(Description of the task): Copy word for word, please, the lines of the entries below running from the one containing "[PET-MAD-S 1.6 (machine-learned" to the one containing "[LDA] trigonal TiPBr", both ends included.

(Stored data entries)
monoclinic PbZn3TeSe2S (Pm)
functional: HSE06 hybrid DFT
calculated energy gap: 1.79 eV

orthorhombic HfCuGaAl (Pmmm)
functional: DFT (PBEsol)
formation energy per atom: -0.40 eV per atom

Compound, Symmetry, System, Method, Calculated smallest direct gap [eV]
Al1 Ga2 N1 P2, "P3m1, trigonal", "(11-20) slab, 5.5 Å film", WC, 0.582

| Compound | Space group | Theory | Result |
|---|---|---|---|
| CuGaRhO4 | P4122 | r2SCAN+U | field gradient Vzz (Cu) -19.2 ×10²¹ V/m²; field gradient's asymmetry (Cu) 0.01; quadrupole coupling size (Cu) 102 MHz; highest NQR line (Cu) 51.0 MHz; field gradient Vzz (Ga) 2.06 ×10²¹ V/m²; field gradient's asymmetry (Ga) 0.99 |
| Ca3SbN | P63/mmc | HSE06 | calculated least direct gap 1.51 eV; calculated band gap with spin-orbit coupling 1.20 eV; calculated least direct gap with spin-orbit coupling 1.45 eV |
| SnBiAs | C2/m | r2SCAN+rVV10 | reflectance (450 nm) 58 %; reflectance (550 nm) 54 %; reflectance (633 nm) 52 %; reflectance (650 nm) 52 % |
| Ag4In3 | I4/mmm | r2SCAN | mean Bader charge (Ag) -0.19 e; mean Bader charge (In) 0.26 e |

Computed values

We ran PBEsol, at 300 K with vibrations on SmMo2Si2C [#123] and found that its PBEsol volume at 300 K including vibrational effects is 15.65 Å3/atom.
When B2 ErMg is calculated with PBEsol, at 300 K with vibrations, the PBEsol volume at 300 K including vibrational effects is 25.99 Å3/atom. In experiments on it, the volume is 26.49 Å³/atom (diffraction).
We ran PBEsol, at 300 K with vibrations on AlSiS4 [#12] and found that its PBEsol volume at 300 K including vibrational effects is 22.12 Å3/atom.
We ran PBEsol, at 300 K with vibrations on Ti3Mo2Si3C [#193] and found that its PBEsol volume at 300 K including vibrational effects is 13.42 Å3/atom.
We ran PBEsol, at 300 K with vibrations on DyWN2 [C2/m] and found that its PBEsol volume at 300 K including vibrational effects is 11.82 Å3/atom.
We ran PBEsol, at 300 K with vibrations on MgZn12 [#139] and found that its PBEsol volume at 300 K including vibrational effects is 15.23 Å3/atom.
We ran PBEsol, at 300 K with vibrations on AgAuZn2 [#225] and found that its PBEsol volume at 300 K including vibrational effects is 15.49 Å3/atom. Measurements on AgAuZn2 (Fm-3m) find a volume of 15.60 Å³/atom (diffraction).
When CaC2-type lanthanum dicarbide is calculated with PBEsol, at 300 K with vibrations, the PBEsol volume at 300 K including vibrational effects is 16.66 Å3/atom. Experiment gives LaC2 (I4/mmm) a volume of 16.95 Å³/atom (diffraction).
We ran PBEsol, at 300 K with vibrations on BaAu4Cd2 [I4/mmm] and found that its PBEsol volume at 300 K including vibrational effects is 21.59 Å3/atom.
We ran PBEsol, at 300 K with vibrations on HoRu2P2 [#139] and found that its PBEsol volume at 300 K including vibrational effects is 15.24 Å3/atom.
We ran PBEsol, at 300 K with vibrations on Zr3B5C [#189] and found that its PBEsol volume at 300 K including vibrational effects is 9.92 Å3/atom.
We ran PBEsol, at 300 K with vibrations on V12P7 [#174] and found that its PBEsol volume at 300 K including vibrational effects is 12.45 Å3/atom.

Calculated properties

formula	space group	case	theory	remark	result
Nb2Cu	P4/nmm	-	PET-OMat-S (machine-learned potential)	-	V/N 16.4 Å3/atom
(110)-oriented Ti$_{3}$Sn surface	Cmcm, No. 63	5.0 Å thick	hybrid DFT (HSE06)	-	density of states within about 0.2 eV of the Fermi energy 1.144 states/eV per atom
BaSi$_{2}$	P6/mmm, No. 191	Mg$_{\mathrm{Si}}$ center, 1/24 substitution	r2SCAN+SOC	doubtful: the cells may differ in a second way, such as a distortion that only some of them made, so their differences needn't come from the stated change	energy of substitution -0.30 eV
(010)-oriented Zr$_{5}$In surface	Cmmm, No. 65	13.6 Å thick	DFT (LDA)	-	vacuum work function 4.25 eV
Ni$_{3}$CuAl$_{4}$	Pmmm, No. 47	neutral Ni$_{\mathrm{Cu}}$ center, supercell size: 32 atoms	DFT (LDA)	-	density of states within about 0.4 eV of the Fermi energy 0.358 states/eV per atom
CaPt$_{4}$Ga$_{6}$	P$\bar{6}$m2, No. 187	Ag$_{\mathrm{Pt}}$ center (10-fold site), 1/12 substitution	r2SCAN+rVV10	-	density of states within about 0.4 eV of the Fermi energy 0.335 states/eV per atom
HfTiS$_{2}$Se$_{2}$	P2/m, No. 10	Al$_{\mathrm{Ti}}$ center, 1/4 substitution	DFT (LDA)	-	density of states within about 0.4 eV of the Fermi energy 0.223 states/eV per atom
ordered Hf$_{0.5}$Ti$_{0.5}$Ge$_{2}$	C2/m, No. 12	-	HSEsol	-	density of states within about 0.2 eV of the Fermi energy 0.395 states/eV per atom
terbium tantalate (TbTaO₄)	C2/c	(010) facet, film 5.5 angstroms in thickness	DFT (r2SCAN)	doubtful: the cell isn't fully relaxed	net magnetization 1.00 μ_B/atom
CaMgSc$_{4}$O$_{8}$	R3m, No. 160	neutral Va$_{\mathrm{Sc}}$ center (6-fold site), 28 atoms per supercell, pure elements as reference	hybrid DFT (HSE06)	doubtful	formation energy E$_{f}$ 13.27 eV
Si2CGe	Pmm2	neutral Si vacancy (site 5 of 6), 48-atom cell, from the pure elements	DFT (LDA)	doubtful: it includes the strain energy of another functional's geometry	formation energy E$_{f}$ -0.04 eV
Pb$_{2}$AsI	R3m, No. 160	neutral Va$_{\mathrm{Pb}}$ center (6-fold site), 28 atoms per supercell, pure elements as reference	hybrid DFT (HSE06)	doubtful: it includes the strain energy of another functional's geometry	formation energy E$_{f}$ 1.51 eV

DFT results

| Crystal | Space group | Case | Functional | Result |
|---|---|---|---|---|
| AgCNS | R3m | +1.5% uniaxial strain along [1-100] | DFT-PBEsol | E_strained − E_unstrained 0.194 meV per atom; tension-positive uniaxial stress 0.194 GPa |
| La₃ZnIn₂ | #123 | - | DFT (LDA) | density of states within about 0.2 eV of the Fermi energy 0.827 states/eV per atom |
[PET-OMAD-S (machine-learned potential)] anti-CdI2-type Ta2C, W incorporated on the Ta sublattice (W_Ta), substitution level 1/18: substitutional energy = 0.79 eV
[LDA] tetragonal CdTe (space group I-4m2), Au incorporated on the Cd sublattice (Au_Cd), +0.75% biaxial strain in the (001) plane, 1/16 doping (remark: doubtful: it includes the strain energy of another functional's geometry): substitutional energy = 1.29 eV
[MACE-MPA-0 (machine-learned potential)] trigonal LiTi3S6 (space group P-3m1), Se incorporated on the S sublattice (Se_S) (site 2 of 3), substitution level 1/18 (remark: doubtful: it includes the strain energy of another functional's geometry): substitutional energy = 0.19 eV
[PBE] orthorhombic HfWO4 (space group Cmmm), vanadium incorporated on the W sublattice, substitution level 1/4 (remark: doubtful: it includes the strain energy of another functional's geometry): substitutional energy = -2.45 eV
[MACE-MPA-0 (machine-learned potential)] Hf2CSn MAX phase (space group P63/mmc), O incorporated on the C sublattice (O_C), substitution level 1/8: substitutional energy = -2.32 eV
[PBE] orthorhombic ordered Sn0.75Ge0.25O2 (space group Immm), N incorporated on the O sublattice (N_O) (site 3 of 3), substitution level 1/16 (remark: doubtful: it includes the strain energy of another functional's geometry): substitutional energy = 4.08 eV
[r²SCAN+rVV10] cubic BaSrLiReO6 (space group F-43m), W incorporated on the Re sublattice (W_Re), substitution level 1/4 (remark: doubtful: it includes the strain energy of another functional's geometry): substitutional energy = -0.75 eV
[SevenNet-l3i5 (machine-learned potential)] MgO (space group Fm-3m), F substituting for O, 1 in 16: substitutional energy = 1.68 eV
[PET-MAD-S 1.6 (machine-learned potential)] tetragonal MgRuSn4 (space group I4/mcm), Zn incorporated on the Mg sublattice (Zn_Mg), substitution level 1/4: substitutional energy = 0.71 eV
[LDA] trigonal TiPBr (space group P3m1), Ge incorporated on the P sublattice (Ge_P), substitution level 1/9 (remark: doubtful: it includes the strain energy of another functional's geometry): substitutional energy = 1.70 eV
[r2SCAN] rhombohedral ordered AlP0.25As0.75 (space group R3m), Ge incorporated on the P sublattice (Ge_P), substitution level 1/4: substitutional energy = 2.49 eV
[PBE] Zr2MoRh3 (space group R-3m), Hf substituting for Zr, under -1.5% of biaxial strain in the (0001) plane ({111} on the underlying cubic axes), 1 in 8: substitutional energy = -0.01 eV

(Task output):
[PET-MAD-S 1.6 (machine-learned potential)] tetragonal MgRuSn4 (space group I4/mcm), Zn incorporated on the Mg sublattice (Zn_Mg), substitution level 1/4: substitutional energy = 0.71 eV
[LDA] trigonal TiPBr (space group P3m1), Ge incorporated on the P sublattice (Ge_P), substitution level 1/9 (remark: doubtful: it includes the strain energy of another functional's geometry): substitutional energy = 1.70 eV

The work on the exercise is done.